## [Task to complete]
Transcription of the full listing is required, character for character.

## [Dataset content]

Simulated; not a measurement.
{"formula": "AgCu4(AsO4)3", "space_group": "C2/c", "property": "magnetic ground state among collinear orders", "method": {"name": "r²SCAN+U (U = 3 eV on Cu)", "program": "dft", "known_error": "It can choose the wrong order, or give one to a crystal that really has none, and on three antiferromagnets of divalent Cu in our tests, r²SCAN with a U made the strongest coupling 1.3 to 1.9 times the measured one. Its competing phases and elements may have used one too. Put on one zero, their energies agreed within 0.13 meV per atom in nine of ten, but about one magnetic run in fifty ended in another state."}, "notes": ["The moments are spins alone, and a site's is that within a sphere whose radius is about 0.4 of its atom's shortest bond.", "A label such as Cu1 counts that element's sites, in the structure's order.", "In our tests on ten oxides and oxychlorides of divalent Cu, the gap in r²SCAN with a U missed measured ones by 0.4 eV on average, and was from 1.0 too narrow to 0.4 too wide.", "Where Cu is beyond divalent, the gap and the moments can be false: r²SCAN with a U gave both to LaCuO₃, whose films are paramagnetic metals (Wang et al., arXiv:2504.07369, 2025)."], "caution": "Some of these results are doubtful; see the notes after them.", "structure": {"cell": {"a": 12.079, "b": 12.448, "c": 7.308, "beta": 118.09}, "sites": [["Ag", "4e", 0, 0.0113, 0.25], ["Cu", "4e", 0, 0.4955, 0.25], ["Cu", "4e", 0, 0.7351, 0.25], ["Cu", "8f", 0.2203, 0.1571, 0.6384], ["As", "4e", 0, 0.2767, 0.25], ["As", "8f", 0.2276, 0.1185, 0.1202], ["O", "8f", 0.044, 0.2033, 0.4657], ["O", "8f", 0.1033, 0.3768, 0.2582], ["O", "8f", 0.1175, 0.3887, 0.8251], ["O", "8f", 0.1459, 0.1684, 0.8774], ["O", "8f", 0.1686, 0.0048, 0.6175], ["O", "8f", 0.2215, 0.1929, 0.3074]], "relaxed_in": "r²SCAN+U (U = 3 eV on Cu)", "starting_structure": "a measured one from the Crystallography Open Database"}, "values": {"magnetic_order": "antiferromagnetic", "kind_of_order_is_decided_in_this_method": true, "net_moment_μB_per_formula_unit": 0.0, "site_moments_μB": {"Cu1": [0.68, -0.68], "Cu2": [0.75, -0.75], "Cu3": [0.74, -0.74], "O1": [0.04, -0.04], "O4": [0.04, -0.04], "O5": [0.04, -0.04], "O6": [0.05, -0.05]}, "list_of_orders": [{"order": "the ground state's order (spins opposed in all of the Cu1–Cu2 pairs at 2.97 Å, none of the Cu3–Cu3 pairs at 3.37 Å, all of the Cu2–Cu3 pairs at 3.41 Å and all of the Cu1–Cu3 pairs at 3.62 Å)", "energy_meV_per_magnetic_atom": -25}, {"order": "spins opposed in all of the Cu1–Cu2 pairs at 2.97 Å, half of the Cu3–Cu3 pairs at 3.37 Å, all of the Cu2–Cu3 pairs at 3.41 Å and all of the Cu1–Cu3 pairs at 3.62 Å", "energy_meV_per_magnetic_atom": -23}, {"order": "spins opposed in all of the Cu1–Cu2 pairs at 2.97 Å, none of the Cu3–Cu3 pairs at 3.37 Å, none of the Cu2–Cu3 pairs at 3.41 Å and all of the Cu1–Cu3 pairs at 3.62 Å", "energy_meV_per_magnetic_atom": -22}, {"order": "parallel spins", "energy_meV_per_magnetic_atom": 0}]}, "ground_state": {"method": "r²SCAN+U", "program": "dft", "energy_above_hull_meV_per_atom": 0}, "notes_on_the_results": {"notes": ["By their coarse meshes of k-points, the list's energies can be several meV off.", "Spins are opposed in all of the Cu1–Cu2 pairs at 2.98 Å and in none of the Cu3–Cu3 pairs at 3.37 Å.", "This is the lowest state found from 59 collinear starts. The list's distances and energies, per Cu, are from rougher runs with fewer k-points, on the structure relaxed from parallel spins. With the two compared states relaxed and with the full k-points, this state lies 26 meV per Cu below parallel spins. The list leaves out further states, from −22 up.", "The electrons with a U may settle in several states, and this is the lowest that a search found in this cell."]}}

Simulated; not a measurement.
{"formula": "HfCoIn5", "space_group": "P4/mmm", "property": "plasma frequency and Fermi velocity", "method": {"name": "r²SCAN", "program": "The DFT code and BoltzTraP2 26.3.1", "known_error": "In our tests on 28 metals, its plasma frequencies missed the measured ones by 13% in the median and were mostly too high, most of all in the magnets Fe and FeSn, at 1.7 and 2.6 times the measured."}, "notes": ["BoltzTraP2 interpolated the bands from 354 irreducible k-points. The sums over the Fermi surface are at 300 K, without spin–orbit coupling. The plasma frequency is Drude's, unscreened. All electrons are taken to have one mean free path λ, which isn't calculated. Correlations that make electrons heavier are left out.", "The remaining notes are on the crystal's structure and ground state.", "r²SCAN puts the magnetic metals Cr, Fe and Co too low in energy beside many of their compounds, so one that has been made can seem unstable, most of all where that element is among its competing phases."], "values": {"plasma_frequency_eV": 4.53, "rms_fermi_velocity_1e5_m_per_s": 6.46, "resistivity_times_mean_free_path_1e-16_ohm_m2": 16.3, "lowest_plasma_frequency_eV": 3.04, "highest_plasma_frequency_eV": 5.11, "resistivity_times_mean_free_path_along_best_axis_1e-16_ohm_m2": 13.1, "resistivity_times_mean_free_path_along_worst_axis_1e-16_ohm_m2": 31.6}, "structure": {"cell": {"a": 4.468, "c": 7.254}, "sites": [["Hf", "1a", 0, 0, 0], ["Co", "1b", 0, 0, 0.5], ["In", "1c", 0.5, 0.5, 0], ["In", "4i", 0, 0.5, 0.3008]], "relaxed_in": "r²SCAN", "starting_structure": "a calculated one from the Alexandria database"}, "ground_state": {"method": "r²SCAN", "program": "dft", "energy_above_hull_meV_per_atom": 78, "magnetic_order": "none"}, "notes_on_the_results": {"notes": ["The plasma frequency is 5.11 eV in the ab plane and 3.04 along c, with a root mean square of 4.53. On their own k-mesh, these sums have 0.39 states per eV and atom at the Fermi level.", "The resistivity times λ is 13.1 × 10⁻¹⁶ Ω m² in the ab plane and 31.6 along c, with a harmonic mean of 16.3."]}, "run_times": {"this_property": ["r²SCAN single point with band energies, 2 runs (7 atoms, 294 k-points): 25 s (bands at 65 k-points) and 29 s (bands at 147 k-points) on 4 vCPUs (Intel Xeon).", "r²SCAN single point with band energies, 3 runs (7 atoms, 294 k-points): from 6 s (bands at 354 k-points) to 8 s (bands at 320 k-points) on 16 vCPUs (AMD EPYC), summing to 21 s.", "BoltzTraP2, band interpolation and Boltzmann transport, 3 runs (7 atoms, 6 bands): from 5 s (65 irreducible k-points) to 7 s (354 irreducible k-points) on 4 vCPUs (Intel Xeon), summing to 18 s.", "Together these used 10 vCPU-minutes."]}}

## [The completed task]
Simulated; not a measurement.
{"formula": "AgCu4(AsO4)3", "space_group": "C2/c", "property": "magnetic ground state among collinear orders", "method": {"name": "r²SCAN+U (U = 3 eV on Cu)", "program": "dft", "known_error": "It can choose the wrong order, or give one to a crystal that really has none, and on three antiferromagnets of divalent Cu in our tests, r²SCAN with a U made the strongest coupling 1.3 to 1.9 times the measured one. Its competing phases and elements may have used one too. Put on one zero, their energies agreed within 0.13 meV per atom in nine of ten, but about one magnetic run in fifty ended in another state."}, "notes": ["The moments are spins alone, and a site's is that within a sphere whose radius is about 0.4 of its atom's shortest bond.", "A label such as Cu1 counts that element's sites, in the structure's order.", "In our tests on ten oxides and oxychlorides of divalent Cu, the gap in r²SCAN with a U missed measured ones by 0.4 eV on average, and was from 1.0 too narrow to 0.4 too wide.", "Where Cu is beyond divalent, the gap and the moments can be false: r²SCAN with a U gave both to LaCuO₃, whose films are paramagnetic metals (Wang et al., arXiv:2504.07369, 2025)."], "caution": "Some of these results are doubtful; see the notes after them.", "structure": {"cell": {"a": 12.079, "b": 12.448, "c": 7.308, "beta": 118.09}, "sites": [["Ag", "4e", 0, 0.0113, 0.25], ["Cu", "4e", 0, 0.4955, 0.25], ["Cu", "4e", 0, 0.7351, 0.25], ["Cu", "8f", 0.2203, 0.1571, 0.6384], ["As", "4e", 0, 0.2767, 0.25], ["As", "8f", 0.2276, 0.1185, 0.1202], ["O", "8f", 0.044, 0.2033, 0.4657], ["O", "8f", 0.1033, 0.3768, 0.2582], ["O", "8f", 0.1175, 0.3887, 0.8251], ["O", "8f", 0.1459, 0.1684, 0.8774], ["O", "8f", 0.1686, 0.0048, 0.6175], ["O", "8f", 0.2215, 0.1929, 0.3074]], "relaxed_in": "r²SCAN+U (U = 3 eV on Cu)", "starting_structure": "a measured one from the Crystallography Open Database"}, "values": {"magnetic_order": "antiferromagnetic", "kind_of_order_is_decided_in_this_method": true, "net_moment_μB_per_formula_unit": 0.0, "site_moments_μB": {"Cu1": [0.68, -0.68], "Cu2": [0.75, -0.75], "Cu3": [0.74, -0.74], "O1": [0.04, -0.04], "O4": [0.04, -0.04], "O5": [0.04, -0.04], "O6": [0.05, -0.05]}, "list_of_orders": [{"order": "the ground state's order (spins opposed in all of the Cu1–Cu2 pairs at 2.97 Å, none of the Cu3–Cu3 pairs at 3.37 Å, all of the Cu2–Cu3 pairs at 3.41 Å and all of the Cu1–Cu3 pairs at 3.62 Å)", "energy_meV_per_magnetic_atom": -25}, {"order": "spins opposed in all of the Cu1–Cu2 pairs at 2.97 Å, half of the Cu3–Cu3 pairs at 3.37 Å, all of the Cu2–Cu3 pairs at 3.41 Å and all of the Cu1–Cu3 pairs at 3.62 Å", "energy_meV_per_magnetic_atom": -23}, {"order": "spins opposed in all of the Cu1–Cu2 pairs at 2.97 Å, none of the Cu3–Cu3 pairs at 3.37 Å, none of the Cu2–Cu3 pairs at 3.41 Å and all of the Cu1–Cu3 pairs at 3.62 Å", "energy_meV_per_magnetic_atom": -22}, {"order": "parallel spins", "energy_meV_per_magnetic_atom": 0}]}, "ground_state": {"method": "r²SCAN+U", "program": "dft", "energy_above_hull_meV_per_atom": 0}, "notes_on_the_results": {"notes": ["By their coarse meshes of k-points, the list's energies can be several meV off.", "Spins are opposed in all of the Cu1–Cu2 pairs at 2.98 Å and in none of the Cu3–Cu3 pairs at 3.37 Å.", "This is the lowest state found from 59 collinear starts. The list's distances and energies, per Cu, are from rougher runs with fewer k-points, on the structure relaxed from parallel spins. With the two compared states relaxed and with the full k-points, this state lies 26 meV per Cu below parallel spins. The list leaves out further states, from −22 up.", "The electrons with a U may settle in several states, and this is the lowest that a search found in this cell."]}}

Simulated; not a measurement.
{"formula": "HfCoIn5", "space_group": "P4/mmm", "property": "plasma frequency and Fermi velocity", "method": {"name": "r²SCAN", "program": "The DFT code and BoltzTraP2 26.3.1", "known_error": "In our tests on 28 metals, its plasma frequencies missed the measured ones by 13% in the median and were mostly too high, most of all in the magnets Fe and FeSn, at 1.7 and 2.6 times the measured."}, "notes": ["BoltzTraP2 interpolated the bands from 354 irreducible k-points. The sums over the Fermi surface are at 300 K, without spin–orbit coupling. The plasma frequency is Drude's, unscreened. All electrons are taken to have one mean free path λ, which isn't calculated. Correlations that make electrons heavier are left out.", "The remaining notes are on the crystal's structure and ground state.", "r²SCAN puts the magnetic metals Cr, Fe and Co too low in energy beside many of their compounds, so one that has been made can seem unstable, most of all where that element is among its competing phases."], "values": {"plasma_frequency_eV": 4.53, "rms_fermi_velocity_1e5_m_per_s": 6.46, "resistivity_times_mean_free_path_1e-16_ohm_m2": 16.3, "lowest_plasma_frequency_eV": 3.04, "highest_plasma_frequency_eV": 5.11, "resistivity_times_mean_free_path_along_best_axis_1e-16_ohm_m2": 13.1, "resistivity_times_mean_free_path_along_worst_axis_1e-16_ohm_m2": 31.6}, "structure": {"cell": {"a": 4.468, "c": 7.254}, "sites": [["Hf", "1a", 0, 0, 0], ["Co", "1b", 0, 0, 0.5], ["In", "1c", 0.5, 0.5, 0], ["In", "4i", 0, 0.5, 0.3008]], "relaxed_in": "r²SCAN", "starting_structure": "a calculated one from the Alexandria database"}, "ground_state": {"method": "r²SCAN", "program": "dft", "energy_above_hull_meV_per_atom": 78, "magnetic_order": "none"}, "notes_on_the_results": {"notes": ["The plasma frequency is 5.11 eV in the ab plane and 3.04 along c, with a root mean square of 4.53. On their own k-mesh, these sums have 0.39 states per eV and atom at the Fermi level.", "The resistivity times λ is 13.1 × 10⁻¹⁶ Ω m² in the ab plane and 31.6 along c, with a harmonic mean of 16.3."]}, "run_times": {"this_property": ["r²SCAN single point with band energies, 2 runs (7 atoms, 294 k-points): 25 s (bands at 65 k-points) and 29 s (bands at 147 k-points) on 4 vCPUs (Intel Xeon).", "r²SCAN single point with band energies, 3 runs (7 atoms, 294 k-points): from 6 s (bands at 354 k-points) to 8 s (bands at 320 k-points) on 16 vCPUs (AMD EPYC), summing to 21 s.", "BoltzTraP2, band interpolation and Boltzmann transport, 3 runs (7 atoms, 6 bands): from 5 s (65 irreducible k-points) to 7 s (354 irreducible k-points) on 4 vCPUs (Intel Xeon), summing to 18 s.", "Together these used 10 vCPU-minutes."]}}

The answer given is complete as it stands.